DH has come home with a ton of glassware. I had no idea she had this much and was a bit overwhelmed in the moment seeing it all laid out on my dining room table - and I said “where are we going to put it all?”. I sensed the shift in his mood immediately and clarified it by saying our China cabinet is full so I’ll have to do some rearranging to get it all to fit. He said he was thinking we could replace some of our glassware with hers, I agreed that we could definitely replace a few things, as hers was nicer/better quality. But that still leaves a heap of things that I need to find a home for (I didn’t say this out loud). He then mentioned there’s more they didn’t get to and that he’d like to take more of it. I tried to gently say that we’re not going to be able to take everything and that, at some point, some things are going to have to go. This got his back up immediately and he asked what i
meant. I pointed out that we’re going to receive items from his grandfather, my grandmother, and my parents at some point when they all pass and that while we’d love to keep all of their possessions, it’s just not practical. He seemed to calm a little but insisted he still wanted more of his mum’s glassware.

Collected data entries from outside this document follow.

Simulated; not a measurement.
{"formula": "La2MgPd3Sb4", "space_group": "P-4m2", "property": "plasma frequency and Fermi velocity", "method": {"name": "r²SCAN", "program": "The DFT code and BoltzTraP2 26.3.1", "known_error": "In our tests on 28 metals, its plasma frequencies missed the measured ones by 13% in the median and were mostly too high, most of all in the magnets Fe and FeSn, at 1.7 and 2.6 times the measured."}, "notes": ["BoltzTraP2 interpolated the bands from 3759 irreducible k-points. The sums over the Fermi surface are at 300 K, without spin–orbit coupling. The plasma frequency is Drude's, unscreened. All electrons are taken to have one mean free path λ, which isn't calculated. Correlations that make electrons heavier are left out."], "values": {"plasma_frequency_eV": 3.1, "rms_fermi_velocity_1e5_m_per_s": 5.46, "resistivity_times_mean_free_path_1e-16_ohm_m2": 33.0, "lowest_plasma_frequency_eV": 1.01, "highest_plasma_frequency_eV": 3.73, "resistivity_times_mean_free_path_along_best_axis_1e-16_ohm_m2": 23.1, "resistivity_times_mean_free_path_along_worst_axis_1e-16_ohm_m2": 227}, "structure": {"cell": {"a": 4.537, "c": 11.514}, "sites": [["La", "2g", 0, 0.5, 0.2549], ["Mg", "1a", 0, 0, 0], ["Pd", "1b", 0.5, 0.5, 0], ["Pd", "2g", 0, 0.5, 0.6295], ["Sb", "1c", 0.5, 0.5, 0.5], ["Sb", "1d", 0, 0, 0.5], ["Sb", "2g", 0, 0.5, 0.8569]], "relaxed_in": "r²SCAN", "starting_structure": "a calculated one from the Alexandria database"}, "ground_state": {"method": "r²SCAN", "program": "dft", "energy_above_hull_meV_per_atom": 75, "magnetic_order": "none"}, "notes_on_the_results": {"notes": ["The plasma frequency is 3.73 eV in the ab plane and 1.01 along c, with a root mean square of 3.10. On their own k-mesh, these sums have 0.29 states per eV and atom at the Fermi level.", "The resistivity times λ is 23.1 × 10⁻¹⁶ Ω m² in the ab plane and 227 along c, with a harmonic mean of 33.0."]}, "run_times": {"this_property": ["r²SCAN single point with band energies (10 atoms, 196 k-points, bands at 42 k-points): 23 s on 4 vCPUs (AMD EPYC).", "r²SCAN single point with band energies, 12 runs (10 atoms, 196 k-points): from 11 s (bands at 93 k-points) to 73 s (bands at 1,386 k-points) on 16 vCPUs, summing to 8.6 min.", "BoltzTraP2, band interpolation and Boltzmann transport, 5 runs (10 atoms, 6 bands): from 4 s (42 irreducible k-points) to 13 s (1,386 irreducible k-points) on 4 vCPUs (AMD EPYC), summing to 30 s.", "BoltzTraP2, band interpolation and Boltzmann transport (10 atoms, 6 bands, 3,759 irreducible k-points): 80 s on 32 vCPUs (AMD EPYC).", "Together these used 3.1 vCPU-hours."]}}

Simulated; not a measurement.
{"formula": "HgIn4As4Se", "space_group": "R3m", "property": "surface energy and work function", "of": {"face": "(1 1 -2 0)", "termination": "HgIn4As4Se, with HgIn4As4Se at 2.15 Å beneath it as cut"}, "method": {"name": "r²SCAN+rVV10 on a slab", "program": "dft", "known_error": "In our r²SCAN tests, work functions were 0.2 eV too low on average and up to 0.7 (37 faces of 16 crystals), and five elements' mean surface energies within 21% of measurement; compounds' are untested."}, "notes": ["The surface stress is rough: in our test on one face of a metal, it went from 0.8 to 1.9 N/m with the mesh and the thickness.", "The cut breaks 6.1 In–As (2.63 Å) and 1.5 Hg–Se (2.72 Å) bonds per nm², for the two new faces together.", "The slab is bare and stoichiometric. A learned potential (PET-OMat) chose its cut and starting positions, from which r²SCAN+rVV10 relaxed it. A reconstruction may have been missed, and no other thickness was tried.", "The values leave out spin–orbit coupling."], "caution": "Some of these results are doubtful; see the notes after them.", "values": {"surface_energy_J_per_m2": 0.61, "work_function_eV": null, "tensile_surface_stress_averaged_over_directions_N_per_m": 0.5, "outer_atoms_move_out_from_slab_middle_A": {"Hg": -0.57, "In": -0.47, "As": 0.27, "Se": 0.18}}, "structure": {"cell": {"a": 4.304, "c": 52.931}, "sites": [["Hg", "3a", 0, 0, 0], ["In", "3a", 0, 0, 0.1972], ["In", "3a", 0, 0, 0.3978], ["In", "3a", 0, 0, 0.5965], ["In", "3a", 0, 0, 0.7975], ["As", "3a", 0, 0, 0.0483], ["As", "3a", 0, 0, 0.2471], ["As", "3a", 0, 0, 0.4477], ["As", "3a", 0, 0, 0.8474], ["Se", "3a", 0, 0, 0.6458]], "relaxed_in": "r²SCAN+rVV10", "starting_structure": "a calculated one, made by putting other elements into a structure from the Materials Project or the Crystallography Open Database and relaxing it with the learned potential PET-OMat", "slab": {"atoms": 50, "thickness_A": 10.8, "surface_cell": {"a": 7.46, "b": 17.82, "gamma": 82.0}}}, "ground_state": {"method": "r²SCAN+rVV10", "program": "dft", "energy_above_hull_meV_per_atom": 10, "magnetic_order": "none"}, "notes_on_the_results": {"notes": ["The crystal has next to no gap, but the slab has one of 0.93 eV, and its Fermi level is taken at the middle of that. So its levels are unreliable, and aren't given as values.", "The remaining notes are on the crystal's structure and ground state.", "The ground state's bands, in r²SCAN+rVV10, touch or overlap only slightly, and that functional can close a real gap."]}, "run_times": {"this_property": ["The learned potential PET-OMat, first guess at the structure, which DFT may not use (10 atoms): 6 s on 4 vCPUs (AMD EPYC).", "The learned potential PET-OMat, screening and relaxations of candidate slabs, 3 runs (at most 112 atoms): from 41 s (1 face) to 3.8 min (14 faces) on 16 vCPUs (Intel Xeon), summing to 5.6 min.", "r²SCAN+rVV10 relaxation in a fixed cell, 6 runs (cell with vacuum): from 2.6 min (20 atoms, 45 k-points, 13 steps) to 17 min (60 atoms, 15 k-points, 18 steps) on 16 vCPUs (AMD EPYC), summing to 51 min.", "r²SCAN+rVV10 single point, 9 runs: from 67 s (20 atoms, 104 k-points, cell with vacuum) to 5.0 min (60 atoms, 28 k-points, cell with vacuum) on 16 vCPUs (AMD EPYC), summing to 27 min.", "r²SCAN+rVV10 single point with band energies, 4 runs (bands at 17 k-points, cell with vacuum): from 4.8 min (50 atoms, 32 k-points) to 8.9 min (60 atoms, 28 k-points) on 16 vCPUs (AMD EPYC), summing to 28 min.", "Together these used 30 vCPU-hours.", "These runs were for 6 cuts of its faces together."]}}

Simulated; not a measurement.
{"formula": "Na2CO3", "space_group": "P6_3/mmc", "property": "spin–orbit splittings at the band edges", "method": {"name": "r²SCAN with spin–orbit coupling", "program": "dft", "known_error": "In our tests on 11 semiconductors with no atom heavier than tellurium, r²SCAN's split-off energies were typically 5% under the measured ones (in Carrier and Wei, arXiv:cond-mat/0403409), while its gaps are usually too narrow, and its spin splittings have had only one test against measurement (Sakano et al., arXiv:1205.3005)."}, "notes": ["The bands, and so the gap, were made self-consistent with spin–orbit coupling, with no atom moved.", "The crystal has an inversion, which with time reversal keeps every level twofold, so no band's spins are split.", "The remaining notes are on the crystal's structure and ground state.", "A real form can lie above another if it is made at high pressure or temperature. DFT can also misrank two forms, as r²SCAN puts rutile above anatase, and hcp Co above bcc.", "The gap in r²SCAN is typically 20 to 30% too narrow, by our tests."], "structure": {"cell": {"a": 5.216, "c": 6.132}, "sites": [["Na", "2a", 0, 0, 0], ["Na", "2c", "1/3", "2/3", 0.25], ["C", "2d", "1/3", "2/3", 0.75], ["O", "6h", 0.809, 0.618, 0.25]], "relaxed_in": "r²SCAN", "starting_structure": "a calculated one from the Materials Project"}, "values": {"r²SCAN_gap_without_the_coupling_eV": 3.98, "r²SCAN_gap_with_the_coupling_eV": 3.98, "valence_top_at": "Γ", "conduction_bottom_at": "Γ", "valence_spin_splitting_meV": 0, "valence_spin_splitting_coefficient_α_eV_Å": 0, "conduction_spin_splitting_meV": 0, "conduction_spin_splitting_coefficient_α_eV_Å": 0}, "ground_state": {"method": "r²SCAN", "program": "dft", "energy_above_hull_meV_per_atom": 27, "magnetic_order": "none"}, "notes_on_the_results": {"notes": ["Without the coupling, neither edge is a threefold level that lies clear of the other bands, so no split-off energy is given.", "The remaining notes are on the crystal's structure and ground state.", "The crystal lies 27 meV per atom above another structure of this formula, one built by analogy with a form of K₂CO₃, in space group P2_1/c."]}, "run_times": {"this_property": ["r²SCAN+SOC single point with band energies (12 atoms, 100 k-points, with a search for the band edges over many further k-points): 10 s on 16 vCPUs (AMD EPYC)."]}}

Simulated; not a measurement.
{"formula": "Ta2GaC", "space_group": "P6_3/mmc", "property": "dilute substitutional solute", "of": {"solute": "O", "on_the_site_of": "C"}, "method": {"name": "r²SCAN supercell, relaxed in a fixed cell and corrected for its strain", "program": "dft", "known_error": "In pure non-magnetic metals, plain r²SCAN missed 22 measured heats of solution by 0.13 eV on average and up to 0.5, 32 changes of volume by 0.6 Å³ and up to 3.8, with transition metals' the worst, and 18 bindings with a vacancy by 0.07 eV and up to 0.2, and all three heats at saturation were 0.3 to 0.7 eV too high; no compound was checked."}, "notes": ["One atom of O took the place of one of C in a supercell of 72 atoms that repeats every 9.3 Å, and the atoms were relaxed in the fixed cell.", "The values leave out spin–orbit coupling."], "structure": {"cell": {"a": 3.105, "c": 13.572}, "sites": [["Ta", "4f", "1/3", "2/3", 0.5909], ["Ga", "2c", "1/3", "2/3", 0.25], ["C", "2a", 0, 0, 0]], "relaxed_in": "r²SCAN", "starting_structure": "a calculated one from the Materials Project"}, "values": {"replaces": "C", "heat_of_solution_from_its_element_eV": -1.4, "chemical_potential_of_the_replaced_atom_for_that_heat_from_its_element_eV": -1.09, "heat_of_solution_at_saturation_eV": 2.72, "change_of_volume_Å3_per_solute_atom": -0.1}, "ground_state": {"method": "r²SCAN", "program": "dft", "energy_above_hull_meV_per_atom": 0, "magnetic_order": "none"}, "notes_on_the_results": {"notes": ["Its heat of solution on C is −1.40 eV, counted from O₂ molecules, so dissolving it gives off heat. That is for the growth of the host that favours the solute most, with a chemical potential, counted from the element at 0 K, of −1.09 eV for C, in equilibrium with solid Ta₅Ga₃C from our own calculations and solid Ta₂C from the Materials Project. At saturation the heat on C is 2.72 eV, with chemical potentials, counted from the elements at 0 K, of −4.13 eV for O and −1.09 eV for C, in equilibrium with solid Ta₅Ga₃C from our own calculations, solid Ta₂C from the Materials Project and solid Ta₂O₅ (structure by analogy). That heat depends on how stable solid Ta₅Ga₃C and solid Ta₂O₅ really are, for which only a predicted structure was used. The higher the heat at saturation, the less dissolves there. The other elements' sites weren't calculated, and may be cheaper.", "Relaxing moves the nearest atoms: 6 Ta by 0.05 Å outwards. The O stays on the site, and as nearest neighbours has 6 Ta at 2.23 Å. By the cell's stress and the host's bulk modulus, each atom of O would hardly change the crystal's volume, by −0.1 Å³. This state has no moments, and no run started with one on the solute.", "No site between the atoms was calculated. The cell was relaxed again after the O had been pushed 0.3 Å off its place, so that no symmetry could hold it. That gained no more than 0.02 eV. A lower form may still have been missed. Zero-point motion and the entropy of vibrations are left out."]}, "run_times": {"this_property": ["Choice of a supercell: 2 s on 16 vCPUs (AMD EPYC).", "r²SCAN single point, 3 runs (8 atoms, 2,205 k-points): 11 to 18 s each on 4 vCPUs (Intel Xeon), summing to 44 s.", "r²SCAN single point, 2 runs (72 atoms): 52 s (18 k-points, spin-polarised) and 92 s (245 k-points) on 16 vCPUs (AMD EPYC).", "r²SCAN relaxation in a fixed cell (72 atoms, 18 k-points, 5 steps): 32 s on 16 vCPUs (AMD EPYC).", "r²SCAN relaxation in a fixed cell (72 atoms, 18 k-points, 5 steps): 90 s on 4 vCPUs (Intel Xeon 6975P-C).", "r²SCAN relaxation in a fixed cell (72 atoms, 18 k-points, 5 steps): 79 s on 16 vCPUs (AMD EPYC).", "Together these used 77 vCPU-minutes.", "Its runs, timed or not, include those on the perfect crystal, but not any shared ones behind its elements' energies and its competing phases."]}}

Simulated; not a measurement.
{"formula": "YICl", "space_group": "C2/m", "property": "magnetic ground state among collinear orders", "method": {"name": "r²SCAN+rVV10", "program": "dft", "known_error": "On insulators without a U in our tests, it told rightly whether a magnet has a net moment or is an antiferromagnet in 124 of 135, missed measured ordered moments by 0.4 μB on average, and gave an order to 9 of 22 that really have none. Its competing phases and elements may have used any of our builds. Put on one zero, their energies agreed within 0.13 meV per atom in nine of ten, but about one magnetic run in fifty ended in another state."}, "notes": ["The moments are spins alone, and a site's is that within a sphere whose radius is about 0.4 of its atom's shortest bond.", "The values with spin–orbit coupling rest on a further run, with no atom moved and the spins started along c. All the others leave it out.", "Without a U, the gap in r²SCAN+rVV10 of a compound with moments on an open d shell can be several times too narrow."], "caution": "Some of these results are doubtful; see the notes after them.", "structure": {"cell": {"a": 14.792, "b": 3.928, "c": 6.766, "beta": 106.86}, "sites": [["Y", "4i", 0.249, 0, 0.2833], ["I", "4i", 0.4101, 0, 0.6954], ["Cl", "4i", 0.154, 0, 0.8591]], "relaxed_in": "r²SCAN+rVV10", "starting_structure": "a calculated one from the Alexandria database"}, "values": {"magnetic_order": "antiferromagnetic", "kind_of_order_is_decided_in_this_method": true, "net_moment_μB_per_formula_unit": 0.0, "site_moments_μB": {"Y": [0.35, -0.35], "I": [0.03, -0.03]}, "with_spin_orbit": {"sizes_of_spin_moments_μB": {"Y": 0.35}}, "without_it_on_the_same_k_points": {"sizes_of_spin_moments_μB": {"Y": 0.35}}, "list_of_orders": [{"order": "the ground state's order (spins opposed in none of the Y–Y pairs at 3.52 Å, all at 4.33 Å and all at 7.15 Å)", "energy_meV_per_magnetic_atom": -2.2}, {"order": "spins opposed in none of the Y–Y pairs at 3.52 Å, all at 4.33 Å and none at 7.15 Å", "energy_meV_per_magnetic_atom": -1.6}, {"order": "spins opposed in none of the Y–Y pairs at 3.52 Å, none at 4.33 Å and all at 7.15 Å", "energy_meV_per_magnetic_atom": -0.9}, {"order": "parallel spins", "energy_meV_per_magnetic_atom": 0}]}, "ground_state": {"method": "r²SCAN+rVV10", "program": "dft", "energy_above_hull_meV_per_atom": 44}, "notes_on_the_results": {"notes": ["By their coarse meshes of k-points, the list's energies can be several meV off.", "The crystal's relaxation began in space group P-1 with 6 atoms in the primitive cell, and ended within 0.03 Å of the higher symmetry of space group C2/m.", "Spins are parallel out to 3.93 Å, and opposed in all of the Y–Y pairs at 4.31 Å.", "This is the lowest state found from 19 collinear starts. The list's distances and energies, per Y, are from rougher runs with fewer k-points, on the structure relaxed from parallel spins. With the two compared states relaxed and with the full k-points, this state lies 2.3 meV per Y below parallel spins. The list leaves out further states, from +13.9 up."]}}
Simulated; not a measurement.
{"formula": "CuSc2Se4", "space_group": "Fd-3m", "property": "optical response and colour of a metal", "method": {"name": "r²SCAN", "program": "dft", "known_error": "In our tests on 21 metals, its reflectance near 633 nm missed the measured one by 4 percentage points in the median, but by 19 to 28 in copper, TiN and AuAl₂, and in an earlier test by 38 in VN."}, "notes": ["The spectrum is that of independent particles, without local fields or spin–orbit coupling. The free electrons' damping isn't calculated, but taken as 0.1 eV. The transitions between bands are smeared by 0.1 eV, and their lifetimes, which would smooth peaks and dips, are left out.", "A reflectance is a flat surface's at normal incidence, and the colour is that of its mirror reflection in daylight. They and ε are means over polarisations. The film is free-standing and has that mean ε, and the sunlight is AM1.5G. The sphere is far smaller than the wavelength, and a value for a range is a mean over photon energy.", "The lowest plasmon is taken as the first energy at which ε₁ rises through zero with an ε₂ under 2, or under 5 if that zero is sharp. The strongest peak of energy loss can lie far higher."], "values": {"unscreened_plasma_energy_of_free_electrons_eV": 2.65, "lowest_plasmon_eV": 1.35, "interband_onset_eV": null, "width_of_clear_window_above_plasmon_eV": 0.25, "reflectance_percent": {"450 nm": 36, "550 nm": 25, "633 nm": 18, "650 nm": 18}, "permittivity_at_633_nm": {"ε1": 5.9, "ε2": 1.6}, "interband_ε2": {"0.5 eV": 26, "0.75 eV": 14, "1 eV": 5.3, "1.25 eV": 1.2, "1.5 eV": 0.93, "2 eV": 1.5, "3 eV": 9.6, "5 eV": 9.5}, "colour_CIELAB": {"L*": 57, "a*": -4, "b*": -16, "C*": 17}, "sunlight_absorbed_by_an_opaque_piece_percent": 65, "daylight_through_a_10_nm_film_percent": 69, "absorption_of_a_small_sphere_in_water_um2_per_um3": {"400 to 700 nm": 8.8, "700 to 1350 nm": 16}, "mean_interband_ε2_from_800_to_2500_nm": 8.7}, "structure": {"origin_choice": 2, "cell": {"a": 10.884}, "sites": [["Cu", "8a", 0.125, 0.125, 0.125], ["Sc", "16d", 0.5, 0.5, 0.5], ["Se", "32e", 0.2526, 0.2526, 0.2526]], "relaxed_in": "r²SCAN", "starting_structure": "a calculated one from the Open Quantum Materials Database"}, "ground_state": {"method": "r²SCAN", "program": "dft", "energy_above_hull_meV_per_atom": 51, "magnetic_order": "none"}, "notes_on_the_results": {"notes": ["With the transitions between bands, the lowest plasmon lies at 1.35 eV, where the mean ε₁ rises through zero and ε₂, with the free electrons' part, is 1.1.", "Up to 8 eV, the mean ε₂ of the transitions between bands has local peaks of 12 at 2.9 eV and 9.7 at 5.0 eV. It is already over 1 at 0.3 eV, the lowest energy that is looked at, so no onset is given. But it falls under 1 higher up. Counting only energies below 5 eV, it stays there longest from 1.28 eV, and that stretch ends at 1.59 eV. It stays under 1 from the plasmon up to 1.59 eV, which is a clear window of 0.25 eV.", "Between 0.5 and 5 eV, a small sphere of it in water absorbs with its most prominent peak at 1.22 eV, where its cross-section for each volume is 64 μm² per μm³ and ε is −3.1 + 1.9i. The sphere's plasmon needs ε₁ near −3.5 and a small ε₂."]}, "run_times": {"this_property": ["r²SCAN single point with independent-particle optics (14 atoms, 6×6×6 k-mesh, 217 bands, k·p interpolation between the k-points): 73 s on 4 vCPUs (Intel Xeon)."]}}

I tried to change the subject and said we can’t leave it all on the table, as the kids will get to it in the morning (they’re between 2 and 8). We’re also hosting his family for dinner tomorrow and have kids sport to contend with, so I said can we pack it all up and I’ll start rearranging everything this week when I have time. DH started putting crystal glasses and decanters on the sink, saying they needed to be washed. Then started trying to put stuff on our China cabinet. I repeated about packing it away until we had more time to actually go through our stuff (thinking maybe he didn’t want me to do it on my own), and he lost it. He started shouting at me that he asked 3 times what I wanted him to do with it but that I hadn’t answered. I responded that I had twice said can we pack it all up for now, he started yelling what does that even mean. I said that we need to wrap it all back up and put it back in the boxes. He (still yelling) demanded to know where I wanted to put the boxes, I suggested our ensuite/walk in robe because they’d be safe from the kids in there. He angrily packed everything up and started yelling about how he’ll just take it all back to his mum’s, how he wishes he hadn’t taken anything, and said all I’m worried about is getting hypothetical stuff from others and then said some quite nasty things about my family.
I was quite angry by this point but knew being at his mum’s today had clearly upset him so tried to keep my cool. I did tell him to stop putting words in my mouth and that I never once said we couldn’t keep the things he’d brought home; in fact, I’d said a number of times that I’d be making room for them. I also said his family are coming tomorrow so I don’t want the house a mess, we won’t have time to go through everything so it will have to wait. He stormed off to put the boxes in our robe, came back still yelling and has gone to watch tv in the lounge. I decided to remove myself from the situation because I don’t want to fight and I don’t like the way he spoke to me, so now I’m in the bedroom.
While I don’t think I’m wrong in thinking that we can’t take everything that a deceased family member leaves behind, I realise that this probably wasn’t the time to bring it up - but I’m now worried that he’s going to refuse to throw away or donate anything, so if his sisters don’t want it, it’s going to end up here. Our house isn’t big and already feels cluttered to me. We have 3 kids and can only get rid of so much.
I don’t even really know why I’m posting. I just feel like I’m damned no matter what I do or say. Advice on how to proceed?